**Reading passage**
Thanks for adding the overloads, that is great! Just FYI I also noticed a similar behavior with np.mean ( have to write np.mean(x, new[] { 0 }) instead of np.mean(x, axis:0))

Regarding GetData, I will try to find some time this or next week to make a branch and implement it.

Unfortunately the project I am working on is one related to a private company, so I am not sure whether I can disclose any information about it. If I can though (for this or future projects) I will let you know so you can add it to the list :)

C.

henon commented 4 years ago

This same problem affects almost all statistics functions and many others. I found a solution for all by changing the parameter axis to type Axis. Parameter axis can by assigned null, int or int[] due to implicit cast operators, thus allowing all possibilities without overloads.

This test passes now:

    [TestMethod]
        public void meanTest()
        {
            // >>> a = np.array([[1, 2], [3, 4]])
            // >>> np.mean(a)
            // 2.5
            // >>> np.mean(a, axis=0)
            // array([ 2.,  3.])
            // >>> np.mean(a, axis=1)
            // array([ 1.5,  3.5])
            // 

            NDarray a = np.array(new [,]{{1, 2}, {3, 4}});
            var given_scalar=  np.mean(a);
            Assert.AreEqual(2.5, given_scalar);
            var given=  np.mean(a, axis:0);
            var expected=
                "array([2., 3.])";
            Assert.AreEqual(expected, given.repr);
            given=  np.mean(a, axis:1);
            expected=
                "array([1.5, 3.5])";
            Assert.AreEqual(expected, given.repr);

            // In single precision, mean can be inaccurate:

            // >>> a = np.zeros((2, 512*512), dtype=np.float32)
            // >>> a[0, :] = 1.0
            // >>> a[1, :] = 0.1
            // >>> np.mean(a)
            // 0.54999924
            // 

             a = np.zeros(new Shape(2, 512*512), dtype: np.float32);
             a["0, :"] = (NDarray)1.0;
             a["1, :"] = (NDarray)0.1;
             given_scalar= Math.Round( np.mean(a), 8);
             var expected_scalar=
                0.54999924;
            Assert.AreEqual(expected_scalar, given_scalar);

            // Computing the mean in float64 is more accurate:

            // >>> np.mean(a, dtype=np.float64)
            // 0.55000000074505806
            // 

             given_scalar=  np.mean(a, dtype: np.float64);
             expected_scalar=
                0.55000000074505806;
            Assert.AreEqual(expected_scalar, given_scalar);
        }
henon commented 4 years ago

released as v19 on nuget

**Your assignment**
List everything that, according to the forum thread on np.mean, the parameter axis can be assigned once its type is changed to Axis.

**Given information**
| Compound | Space group | System | Method | Remark | Result | measured |
|---|---|---|---|---|---|---|
| AlBNAs | P-6m2, hexagonal | - | revPBE+D3(BJ) | - | formation enthalpy -0.11 eV per atom | - |
| AgBa3N | P63/mmc | - | PET-OMat-S (machine-learned potential) | - | formation enthalpy -0.32 eV per atom | - |
| YMn2Sb2 | P-3m1, trigonal | - | GGA-PBEsol | - | density 6.439 g/cc; nearest-neighbor distance averaged over all atoms 2.687 Å; unit-cell edge length a 4.353 Å; c 6.950 Å; mean bond length between the Y site and its 6 nearest neighbours 3.073 Å | - |
| Sc2GaB3N6 | Cm, monoclinic | - | PET-MAD-S 1.6+D3(BJ) (machine-learned potential) | - | lowest optical-branch frequency at the BZ center (negative for an imaginary mode) -101.2 1/cm | - |
| 4H-Ge | P63/mmc, hexagonal | +2% equibiaxial strain in (0001) | PET-OMAD-S (machine-learned potential) | - | lowest optical-branch frequency at the BZ center (negative for an imaginary mode) 49.92 1/cm | - |
| Sr2Y2CP2 | P-6m2, hexagonal | uniaxial strain ∥ [1-100]: +3% | GGA-PBEsol | - | average volume per atom 26.4 A^3/atom | - |
| ScI3O9 | P63 | - | r2SCAN meta-GGA | doubtful: this method may have relaxed the cell to another structure than the given one | low-frequency dielectric constant 8.3 | - |
| InB2N3 | Amm2, orthorhombic | - | rev-vdW-DF2 | doubtful: the gap is so narrow that the bands may be inverted | effective mass of electrons 0.37 m_e | - |
| paraelectric LiNbO3 | - | - | HSE06@PBE | - | theoretical min. direct gap 4.533 eV | LiNbO3 (R3c): smallest direct gap 4.3 eV (single crystal, 298 K, direct transition) |
| MnTe | Fm-3m, cubic | - | GGA-PBEsol | not the ground state | average volume per atom 21.9 A^3/atom | MnTe (P63/mmc): volume 25.08 Å³/atom (diffraction) |
| CaTaO3 | Pm-3m | - | GGA-PBEsol | without LO-TO splitting | highest-frequency Γ mode without LO–TO splitting 684 1/cm | - |
| KCu4S3 | P4/mmm, tetragonal | - | GGA-PBE | - | density of states N(E) averaged over approximately EF ± 0.2 eV 0.476 states/eV per atom | - |
| face-centered cubic Pd | - | - | r2SCAN meta-GGA | - | elastic tensor component C44 63.12 GPa; ν_VRH 0.397; longitudinal sound speed in the polycrystalline material 4.519 km s⁻¹; isotropic aggregate VS 1.869 km s⁻¹; Debye characteristic temperature from elastic data 255.4 K | C44 71.73 GPa (single crystal, 300 K), Poisson's ratio 0.39 (polycrystal, 295 K), longitudinal speed of sound 4540 m/s (fcc, 293 K), transverse speed of sound 1900 m/s (fcc), Debye temperature 274 K (bulk value) |
| 1T-TiTe2 | P-3m1, trigonal | - | r2SCAN+rVV10 | - | average volume per atom 27.4 A^3/atom | volume 26.76 Å³/atom (diffraction) |
| α-Bi2O3 | - | (010) plane strained biaxially by +3%, remaining dimensions unchanged | AM05 | - | effective mass of electrons 0.72 m_e | - |
| HfCoPt2Si4 | Pm, monoclinic | - | GGA-PBEsol | - | formation enthalpy -0.63 eV per atom | - |
| AgNO2 | Imm2 | +2.4% uniaxial strain along [100], other dimensions held | rev-vdW-DF2 | - | reciprocal of the direction-averaged inverse hole effective mass 1.712 m_e; total energy per atom referenced to zero strain 0.086 meV per atom; σ_uniaxial (tensile > 0) 0.546 GPa | - |
| CrMoO6 | P4212 | - | GGA-PBEsol | doubtful: it includes the strain energy of another functional's geometry | formation enthalpy -1.73 eV per atom | - |
| Os4Li3Si3 | C2/m | - | DFT-LDA | - | average volume per atom 11.9 A^3/atom | - |
| FeNi | Pm-3m, cubic | - | GGA-PBE | - | average volume per atom 11.6 A^3/atom | FeNi (P4/mmm): volume 11.49 Å³/atom (diffraction) |
| ScHf2Nb | Pmm2, orthorhombic | - | GGA-PBEsol | - | density of states N(E) averaged over approximately EF ± 0.2 eV 0.934 states/eV per atom; mean Fermi velocity ⟨vF⟩ 2.915 10⁵ m/s | - |
| Ba8Sb4OH2 | I4/mmm, tetragonal | - | MACE-MPA-0 (machine-learned potential) | - | bulk modulus 28 GPa | - |
| Ru4RhCoAl6 | P4mm, tetragonal | +1.5% equibiaxial strain in (001) | GGA-PBE | - | density of states N(E) averaged over approximately EF ± 0.4 eV 0.558 states/eV per atom; total energy per atom referenced to zero strain 6.727 meV per atom; mean in-plane stress (negative in compression) 5.093 GPa | - |
| LiCrPBr | P3m1, trigonal | (0001) plane strained biaxially by +4.5%, remaining dimensions unchanged | GGA-PBE | - | largest local spin magnetic moment μ_spin 2.830 μB | - |
| Cr | Im-3m, cubic | P = 9 GPa | GGA-PBEsol | - | density of states N(E) averaged over approximately EF ± 0.2 eV 0.671 states/eV per atom; mean Fermi velocity ⟨vF⟩ 5.558 10⁵ m/s; orientationally averaged unscreened plasma frequency 7.537 eV; direction-averaged ρλ 5.566 10⁻¹⁶ Ω m² | - |
| K | Im-3m | - | GGA-PBEsol | - | density 0.918 g/cc; nearest-neighbor distance averaged over all atoms 4.513 Å; unit-cell edge length a 5.211 Å; mean bond length between the K site and its 8 nearest neighbours 4.513 Å | density 862 kg/m³, or 0.862 g/cm³ (cubic, 298 K), a = 5.344 Å (bcc, 298 K) |
| Ba3ZrSn2O9 | P4/mmm | +2.4% biaxial strain in the (001) plane, other dimensions held | GGA-PBE | doubtful | low-frequency dielectric constant 54.5 | - |
| B3 AlP | - | lattice parameters set to GaP values | PET-OMat-S+D3(BJ) (machine-learned potential) | - | longitudinal sound speed in the polycrystalline material 8.005 km s⁻¹; isotropic aggregate VS 4.463 km s⁻¹; Debye characteristic temperature from elastic data 543.4 K | unstrained AlP (F-43m): Debye temperature 687 K (300 K) |
| LiFeN | P63mc, hexagonal | uniaxial ε_[0001] = +1.5%, ε⊥ = 0 | HSE06 hybrid DFT | - | theoretical min. direct gap 1.507 eV | - |
| MgS | P63mc, hexagonal | - | mBJ | - | theoretical min. direct gap 5.063 eV | - |
| ScInGa2N4 | Pm, monoclinic | uniaxial strain ∥ [100]: +1.5% | GGA-PBE | - | maximum first-shell bond length around gallium 2.023 Å; strain averaged over the two transverse directions -0.372 % | - |
| CoPt2NiGe4 | Pm | - | r2SCAN meta-GGA | - | unit-cell edge length a 5.421 Å; b 3.582 Å; c 6.061 Å; density 11.26 g/cc; nearest-neighbor distance averaged over all atoms 2.383 Å; lattice parameter β (conventional cell) 90.25 ° | - |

**Problem solution**
- null
- int
- int[]